Kenanga Research & Investment

Genting Plantations Bhd - FY14 Beats Expectations

kiasutrader
Publish date: Thu, 26 Feb 2015, 11:50 AM

Period  4Q14/FY14

Actual vs. Expectations  Genting Plantations (GENP)’s FY14 core net profit* (CNP) of RM382m exceeded expectations making up 122% of consensus forecast (RM313m) and 131% of ours (RM291m).

 However, we wish to highlight that management mentioned during the conference call briefing that the property division sold a 164 acre piece of industrial land for RM143m that that resulted in an RM85m profit. Excluding the one-off land sale, CNP would come in within expectations at RM297m.

Dividends  A special dividend of 3.0 sen and final single-tier dividend of 4.0 sen was announced, raisng full-year total to 10.0 sen dividend (against our and consensus expectation of 9.0 sen and 11.0 sen, respectively).

Key Results Highlights  YoY, FY14 CNP rose 16% to RM382m due to strong EBIT growth in the plantation division (+34% to RM399m) which benefitted from higher FFB volume (+9% to 1.7m MT) and better PK prices (+26% to RM1,667/MT). Meanwhile, the Property segment also registered strong EBIT growth (+71% to RM155m) due to the aforementioned one-off land sale.

 QoQ, 4Q14 CNP doubled to RM145m (from RM70m) mainly due to the one-off land sale which increased Property EBIT by 210% to RM88m. Meanwhile the Plantation segment also registered 18% growth due to higher FFB volume (+10% to RM473m) and margin improvement from 32% to 35%.

Outlook  We are neutral on plantations outlook as we expect CPO prices to weaken in 2H15 towards our target RM2,200/MT due to weak oil prices, declining soybean oil prices and a weak Ringgit. However, this could be partially offset by GENP’s good FY15E FFB growth prospects of 11% (higher than sector average of 6%).

 Nevertheless, we think GENP’s valuation at 23.6x Core FY15E PER may signal that the market has fully priced-in GENP’s near-term growth prospects.
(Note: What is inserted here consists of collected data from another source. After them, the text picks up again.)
DFT results

Within DFT (r2SCAN), Nb6RuZn (I4/mmm, No. 139) is found to have an average net Bader charge per Nb atom of 0.33 e, an average net Bader charge per Ru atom of -1.48 e and an average net Bader charge per Zn atom of -0.48 e. Within DFT (r2SCAN), YAg2Zn10 (Fmmm, No. 69) is found to have an average net Bader charge per Y atom of 1.65 e, an average net Bader charge per Ag atom of -0.45 e and an average net Bader charge per Zn atom of -0.07 e. Hf2Rh5AlB2 (P4/mbm) was studied in DFT (r2SCAN), where its average net Bader charge per Hf atom equals 1.83 e, its average net Bader charge per Rh atom equals -1.01 e, its average net Bader charge per Al atom equals 1.82 e and its average net Bader charge per B atom equals -0.22 e. Within DFT (r2SCAN), La2ZnO4 (Pnma, No. 62) is found to have an average net Bader charge per La atom of 2.14 e, an average net Bader charge per Zn atom of 1.16 e and an average net Bader charge per O atom of -1.36 e. Within DFT (r2SCAN), rutile germanium dioxide (P4_2/mnm, No. 136) is found to have an average net Bader charge per Ge atom of 2.60 e and an average net Bader charge per O atom of -1.30 e. Within DFT (r2SCAN), Sc2(SO4)3 (scandium sulfate) (R-3c, No. 167) is found to have an average net Bader charge per Sc atom of 2.25 e, an average net Bader charge per S atom of 4.17 e and an average net Bader charge per O atom of -1.42 e. Zr2Si (dizirconium silicide) (P-62m, No. 189) was studied in DFT (r2SCAN), where its average net Bader charge per Zr atom equals 1.03 e and its average net Bader charge per Si atom equals -2.07 e. Within DFT (r2SCAN), Ba3(BH4)3(BO3) (Cmc2_1, No. 36) is found to have an average net Bader charge per Ba atom of 1.63 e, an average net Bader charge per H atom of -0.66 e, an average net Bader charge per B atom of 1.94 e and an average net Bader charge per O atom of -1.59 e. Within DFT (r2SCAN), AgZnF5 (P-1) is found to have an average net Bader charge per Ag atom of 1.54 e, an average net Bader charge per Zn atom of 1.58 e and an average net Bader charge per F atom of -0.62 e. Within DFT (r2SCAN), CsNaAu2 (Pnma, No. 62) is found to have an average net Bader charge per Cs atom of 0.75 e, an average net Bader charge per Na atom of 0.81 e and an average net Bader charge per Au atom of -0.78 e. MgTa2Pt9 (P4/mmm, No. 123) was studied in DFT (r2SCAN), where its average net Bader charge per Mg atom equals 1.65 e, its average net Bader charge per Ta atom equals 1.87 e and its average net Bader charge per Pt atom equals -0.60 e. MnSb2O4 (P4_2/mbc, No. 135) was studied in r2SCAN+U, where its average net Bader charge per Mn atom equals 1.55 e, its average net Bader charge per Sb atom equals 1.89 e and its average net Bader charge per O atom equals -1.33 e.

Simulation summary

* CaGa3N3 (R3m): DFT-r2SCAN crystal density 5.43 g/cm3, E_compound − E_competing phases 36 meV atom⁻¹, E_coh 4.27 eV atom⁻¹
* Mg3HgTe4 (P-43m): r2SCAN+rVV10 crystal density 4.83 g/cm3, E_compound − E_competing phases 10 meV atom⁻¹, E_coh 2.83 eV atom⁻¹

First-principles data

| Crystal | Space group | Method | Result |
|---|---|---|---|
| tetragonal ReTeSeCl4 | #82 | r²SCAN+rVV10 | mean Bader basin volume (Re) 14.0 Å³; mean Bader basin volume (Te) 24.7 Å³; mean Bader basin volume (Se) 24.4 Å³; mean Bader basin volume (Cl) 31.1 Å³ |
| Au2BiSb | Pmmn | r²SCAN+rVV10 | mean Bader basin volume (Au) 22.8 Å³; mean Bader basin volume (Bi) 27.0 Å³; mean Bader basin volume (Sb) 24.3 Å³ |
| tetragonal PtAu2Zn | #123 | DFT (r2SCAN) | mean Bader basin volume (Pt) 18.0 Å³; mean Bader basin volume (Au) 17.4 Å³; mean Bader basin volume (Zn) 10.8 Å³ |
| hexagonal LaCo3Ga2 | #191 | DFT (r2SCAN) | mean Bader basin volume (La) 20.9 Å³; mean Bader basin volume (Co) 14.9 Å³; mean Bader basin volume (Ga) 14.6 Å³ |
| tetragonal Sc5NiIn4 | #123 | DFT (r2SCAN) | mean Bader basin volume (Sc) 13.1 Å³; mean Bader basin volume (Ni) 22.1 Å³; mean Bader basin volume (In) 30.5 Å³ |
| triclinic PdAg2Zn9 | #2 | DFT (r2SCAN) | mean Bader basin volume (Pd) 17.6 Å³; mean Bader basin volume (Ag) 17.4 Å³; mean Bader basin volume (Zn) 13.5 Å³ |
| tetragonal CaPdZnSi2 | #119 | DFT (r2SCAN) | mean Bader basin volume (Ca) 13.2 Å³; mean Bader basin volume (Pd) 20.8 Å³; mean Bader basin volume (Zn) 14.5 Å³; mean Bader basin volume (Si) 19.1 Å³ |
| Cs2Pa3OsO12 | R-3m | DFT (r2SCAN) | mean Bader basin volume (Cs) 42.0 Å³; mean Bader basin volume (Pa) 16.0 Å³; mean Bader basin volume (Os) 9.3 Å³; mean Bader basin volume (O) 17.0 Å³ |
| Sc3MgZr4 | P-1 | DFT (r2SCAN) | mean Bader basin volume (Sc) 17.7 Å³; mean Bader basin volume (Mg) 14.2 Å³; mean Bader basin volume (Zr) 30.7 Å³ |
| orthorhombic RbLiNp2S4 | #63 | DFT (r2SCAN) | mean Bader basin volume (Rb) 27.5 Å³; mean Bader basin volume (Li) 3.4 Å³; mean Bader basin volume (Np) 21.7 Å³; mean Bader basin volume (S) 32.8 Å³ |
| monoclinic Cs2Rb3F5 | #12 | DFT (r2SCAN) | mean Bader basin volume (Cs) 36.7 Å³; mean Bader basin volume (Rb) 26.5 Å³; mean Bader basin volume (F) 18.4 Å³ |
| Lu4PuN5 | I4/mmm | DFT (r2SCAN) | mean Bader basin volume (Lu) 12.3 Å³; mean Bader basin volume (Pu) 17.0 Å³; mean Bader basin volume (N) 14.2 Å³ |
| tetragonal Pd6In2B | #123 | DFT (r2SCAN) | mean Bader basin volume (Pd) 16.7 Å³; mean Bader basin volume (In) 15.8 Å³; mean Bader basin volume (B) 6.0 Å³ |
| tetragonal La2Sc2Pt2O | #139 | DFT (r2SCAN) | mean Bader basin volume (La) 23.2 Å³; mean Bader basin volume (Sc) 10.5 Å³; mean Bader basin volume (Pt) 33.0 Å³; mean Bader basin volume (O) 12.3 Å³ |
| hexagonal Y4SnC2S | #187 | DFT (r2SCAN) | mean Bader basin volume (Y) 15.1 Å³; mean Bader basin volume (Sn) 38.8 Å³; mean Bader basin volume (C) 20.8 Å³; mean Bader basin volume (S) 26.7 Å³ |
| monoclinic Pd8Ga2Si | #12 | DFT (r2SCAN) | mean Bader basin volume (Pd) 16.5 Å³; mean Bader basin volume (Ga) 11.3 Å³; mean Bader basin volume (Si) 9.8 Å³ |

Computed values

## Y₂TaNbO₈ [P2], superlattice, 1/1 stacking
PBEsol results
density ρ: 6.652 g/cm3
avg. NN distance rNN: 1.973 angstrom
lattice parameter along the a axis: 5.099 angstrom
lattice parameter b: 5.406 angstrom
unit-cell edge length c: 5.283 angstrom
conventional unit-cell parameter β: 96.48 deg

## HCaOCl [P6₃mc]
SevenNet-0 (machine-learned potential) results
E_form: -2.2 eV/atom

## Nb₂Mo₂W₂IrPt [P1], superlattice, 4/4 stacking
PET-OMat-S (machine-learned potential) results
E_form: -0.2 eV/atom

## Y₂Au₂SnGe [P3m1], superlattice, 1/1 stacking
r2SCAN results
density ρ: 9.501 g/cm3
avg. NN distance rNN: 2.813 angstrom
lattice parameter along the a axis: 4.562 angstrom
unit-cell edge length c: 7.398 angstrom
mean separation ⟨d⟩ between germanium and its 10 closest neighbors: 3.021 angstrom
mean separation ⟨d⟩ between tin and its 10 closest neighbors: 3.085 angstrom

## HfIn [Pnma]
PBEsol results
average DOS within approximately ±0.4 eV of the Fermi level: 0.630 states/eV per atom

## germanium disulfide [Ibam]
r²SCAN+rVV10 results
conduction-band effective mass: 0.63 m₀

## TaNbMo₂As₄ [Pm], superlattice, 1/1 stacking
PET-MAD-S 1.6 (machine-learned potential) results
Hill-averaged shear modulus GH: 71.05 GPa
Young's modulus (Voigt–Reuss–Hill average): 182.3 GPa
ω_max(Γ) of the simulation cell: 270.6 cm⁻¹

## Ga₃PAsSb [Imm2]
PET-MAD-S 1.6+D3(BJ) (machine-learned potential) results
volume per atom: 23 Å³ per atom

## Pd [Fm-3m]
AM05 results
remark: doubtful
average DOS within approximately ±0.4 eV of the Fermi level: 1.636 states/eV per atom

## Zn₂SeS [P4̄m2]
PET-OMAD-S+D3(BJ) (machine-learned potential) results
E_form: -0.7 eV/atom

## NaLiAs₂Se₄ [Cm], superlattice, 1/1 stacking
AM05 results
orientationally averaged effective hole mass (harmonic average): 0.444 m₀

## Ti₃AlC [Pm3̄m]
r2SCAN results
average DOS within approximately ±0.4 eV of the Fermi level: 0.606 states/eV per atom

## Pb2HfZrO6 [P4mm], 1 + 1 superlattice
r2SCAN results
remark: doubtful: it includes the strain energy of another functional's geometry
E_form: -2.8 eV/atom

## BaPbSn₂O₆ [P4/mmm]
r2SCAN results
E_form: -2.0 eV/atom

## CdHg2Zn3Se3S3 [Cm], 1 + 1 superlattice
r2SCAN results
orientationally averaged effective hole mass (harmonic average): 0.194 m₀

## HfZrVN₃ [P3m1]
PBEsol results
remark: doubtful
average DOS within approximately ±0.4 eV of the Fermi level: 0.541 states/eV per atom

## fluorite-type strontium fluoride
PET-MAD-S 1.6+D3(BJ) (machine-learned potential) results
E_form: -4.3 eV/atom
experimental value: formation enthalpy -1216.3 kJ/mol (298 K)

## TaWCN [P3m1], superlattice, 2/2 stacking
LDA results
average DOS within approximately ±0.4 eV of the Fermi level: 0.335 states/eV per atom

## CoNiTa₄ [P4/mmm], superlattice, 1/1 stacking
revTPSS results
magnetization M: 0.2 Bohr magnetons per atom

## FeMnPdNi [Pmmm]
MACE-MPA-0 (machine-learned potential) results
Hill-averaged shear modulus GH: 73.05 GPa
Young's modulus (Voigt–Reuss–Hill average): 188.6 GPa
ω_max(Γ) of the simulation cell: 247.8 cm⁻¹
Voigt-Reuss-Hill Poisson ratio ν_VRH: 0.291
speed of sound (longitudinal, polycrystalline): 5.336 km s⁻¹
polycrystalline shear wave velocity: 2.897 km s⁻¹

## AlGaPSb [Pm], 2 + 2 superlattice
PBE results
mean separation ⟨d⟩ between gallium and its 4 closest neighbors: 2.548 angstrom
mean separation ⟨d⟩ between aluminum and its 4 closest neighbors: 2.545 angstrom

## defect chalcopyrite mercury thiogallate
PBEsol results
lattice parameter along the a axis: 5.511 angstrom
unit-cell edge length c: 10.23 angstrom
density ρ: 5.005 g/cm3
avg. NN distance rNN: 2.322 angstrom
mean separation ⟨d⟩ between gallium and its 4 closest neighbors: 2.287 angstrom
experimental value: a = 5.5 Å, density 5 g/cm³ (defect chalcopyrite)

## Hf₂S₂TeSe [P3m1], superlattice, 1/1 stacking
PBE+D3(BJ) results
volume per atom: 24 Å³ per atom

## InAl₂As₂Bi [P3m1]
PBEsol results
average DOS within approximately ±0.4 eV of the Fermi level: 0.217 states/eV per atom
First-principles data

When TeMoO6 (space group P4mm) is calculated with PBEsol, the elastic stiffness constant C44 is 63.80 GPa, the Poisson's ratio ν_H in the Hill approximation is 0.247, the longitudinal sound velocity v_l (polycrystalline) is 8.206 km s⁻¹, the v_t (polycrystal) is 4.756 km s⁻¹ and the Debye characteristic temperature from elastic data is 657.3 K.

We ran SevenNet-l3i5 (machine-learned potential) on La2LuScO6 (space group P-6m2) and found that its elastic stiffness constant C44 is 68.43 GPa, its Poisson's ratio ν_H in the Hill approximation is 0.309, its longitudinal sound velocity v_l (polycrystalline) is 5.727 km s⁻¹, its v_t (polycrystal) is 3.009 km s⁻¹ and its Debye characteristic temperature from elastic data is 399.7 K.

When Ga7P4As2Sb (space group R3m) is calculated with PET-OMAD-S+D3(BJ) (machine-learned potential), the elastic stiffness constant C44 is 33.11 GPa.

When Cs2CuAsBr6 (space group P4/mmm) is calculated with PET-OMAD-S (machine-learned potential), the elastic stiffness constant C44 is 13.84 GPa.

We ran SevenNet-l3i5 (machine-learned potential) on Zr3Co3GeSi2 (space group P-6) and found that its elastic stiffness constant C44 is 80.33 GPa, its Poisson's ratio ν_H in the Hill approximation is 0.343, its longitudinal sound velocity v_l (polycrystalline) is 5.850 km s⁻¹, its v_t (polycrystal) is 2.862 km s⁻¹ and its Debye characteristic temperature from elastic data is 387.6 K.

When LaBiSc2O6 (space group P-3m1) is calculated with MACE-MPA-0 (machine-learned potential), the elastic stiffness constant C44 is 68.39 GPa.

When HgZnSe2 (space group P3m1) is calculated with PBEsol, the elastic stiffness constant C44 is 16.70 GPa, the Poisson's ratio ν_H in the Hill approximation is 0.350, the longitudinal sound velocity v_l (polycrystalline) is 3.421 km s⁻¹, the v_t (polycrystal) is 1.643 km s⁻¹ and the Debye characteristic temperature from elastic data is 186.9 K.

We ran MACE-MPA-0 (machine-learned potential) on Sn5Si3 (space group P3m1) and found that its elastic stiffness constant C44 is 14.87 GPa, its Poisson's ratio ν_H in the Hill approximation is 0.359, its Vickers hardness (empirical model) is 2.501 GPa, its longitudinal sound velocity v_l (polycrystalline) is 3.972 km s⁻¹, its v_t (polycrystal) is 1.862 km s⁻¹ and its Debye characteristic temperature from elastic data is 202.1 K.

When In2GaAlSe6 (space group R3) is calculated with MACE-MPA-0 (machine-learned potential), the elastic stiffness constant C44 is 9.09 GPa.

When VWCO (space group P3m1) is calculated with PBE, the elastic stiffness constant C44 is -46.29 GPa.

When Cs3NbAl2Ge3 (space group P-62m) is calculated with PET-OMat-S (machine-learned potential), the elastic stiffness constant C44 is 9.12 GPa.

We ran SevenNet-0 (machine-learned potential) on C3Si (space group P-4m2) (remark: doubtful: it relaxed to a cell whose proportions differ from the given one's by over 8%) and found that its elastic stiffness constant C44 is 250.9 GPa, its Poisson's ratio ν_H in the Hill approximation is 0.210, its Vickers hardness (empirical model) is 32.03 GPa, its longitudinal sound velocity v_l (polycrystalline) is 13.08 km s⁻¹, its v_t (polycrystal) is 7.920 km s⁻¹ and its Debye characteristic temperature from elastic data is 1310 K.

Change to Forecasts  In view of the strong FFB volume growth seen, we increase our FY15E Group FFB production estimate to 1.90m MT from 1.76m MT (+8%) and introduce our FY16E estimate of 2.36m MT. Hence, we increase our FY15E CNP by 9% to RM329m and introduce our FY16E CNP of RM365m.

Rating Maintain UNDERPERFORM

Valuation  We raise our SoP-based TP to RM9.57 (from RM9.20) on the back of higher plantation earnings, Despite its lower market cap, GENP’s Fwd. PE valuation of 23.6x is close to or higher than some big cap planters such as SIME (19.2x Fwd. PER) and KLK (23.9x Fwd. PER). Even with our higher TP, we think implied valuations are quite stretched and thus, we reiterate our UNDERPERFORM view.

Risks to Our Call  Better-than-expected CPO prices.  Higher-than-expected earnings from property division.